Pinecone wrote:I think I'd trust a STC addition of a turbo as much as a factory install. They keys would be to understand the plumbing schematic well, have and understand an engine monitor, and understand the CHT/mixture relationship. All you're doing is fooling the engine into thinking it's operating in dense air while ensuring it doesn't get too hot in the thin air available for cooling. It doesn't matter if it's factory or a field install of an approved system, you have to operate within the limitations of the airframe (cooling). You usually need to adjust the angle of climb for cooling. I don't know any that can sustain Vx, or even Vy.
I can't afford the TAT offering for my 185 right now, but if I miss it badly enough, and my fortunes improve, I'd trust them.
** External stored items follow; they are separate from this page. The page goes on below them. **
Crystal, Symmetry, Case, Theory, Remark, Result
Cd₂CsHoSiTe₆, "C222₁, No. 20", temperature: 300, ML-r2SCAN+rVV10, -, "average LTC at 300 K excluding isotope scattering, from r2SCAN Boltzmann transport calculations 0.40 W m-1 K-1"
K3Rb9Na2SnAs6, I-4m2, interstitial K, ML-r2SCAN+rVV10 with HSE06 band edges, further charges may be stable, trap level E_t − E_v (0/1+) 1.03 eV
MoS₄W, "Pm, No. 6", Nb incorporated on the Mo sublattice (Nb_Mo), ML-DD-RSH-CAM, further charges may be stable, trap level E_t − E_v (0/1+) 0.01 eV
SrZr0.5Hf0.5O3/SrSn0.25Ti0.75O3 on BiSc0.25Lu0.75O3(001), -, -, an ML model of a dielectric-dependent hybrid + SOC, this method failed a lab check, valence band step from SrSn₀.₂₅Ti₀.₇₅O₃ to SrZr₀.₅Hf₀.₅O₃ -0.62 eV
KN₃Pa₂, "P3̄m1, No. 164", (0001) slab, ML-DFT-r2SCAN, -, work function Φ 2.38 eV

You bring up a serious issue, the tendency of turbo'd engines to run pretty hot. Every one that I've flown had to be carefully flown, and in olden times, that wasn't as easy as today, because we didn't have the sophisticated engine monitors that are available today. Both CHT and TIT (turbine inlet temperature) had to be watched carefully, and that often meant running at climb speeds well above Vy, and cruising at altitude with the cowl flaps partially open (or as Mooney liked to put it, "in trail") because of insufficient cooling air at the lower air density of high altitudes.
One year I rented a Turbo Arrow and flew it for about 28 hours on a "tour the Midwest" excursion. That was probably the worst one I have flown, for running too hot, with the Mooney 231 a close second. The only way to keep the Arrow reasonably cool was to throttle back to a pretty low power setting. Our TR182 actually ran pretty "normal", and Vy was possible most of the time except on pretty warm days--as long as we kept the mixture pretty rich. The T210 was OK at flight level altitudes, but getting there had to be done in a pretty shallow climb.
There are certainly places where a turbo is a pretty nice thing to have, but for many folks, it's an unnecessary luxury for the kind of flying that they do.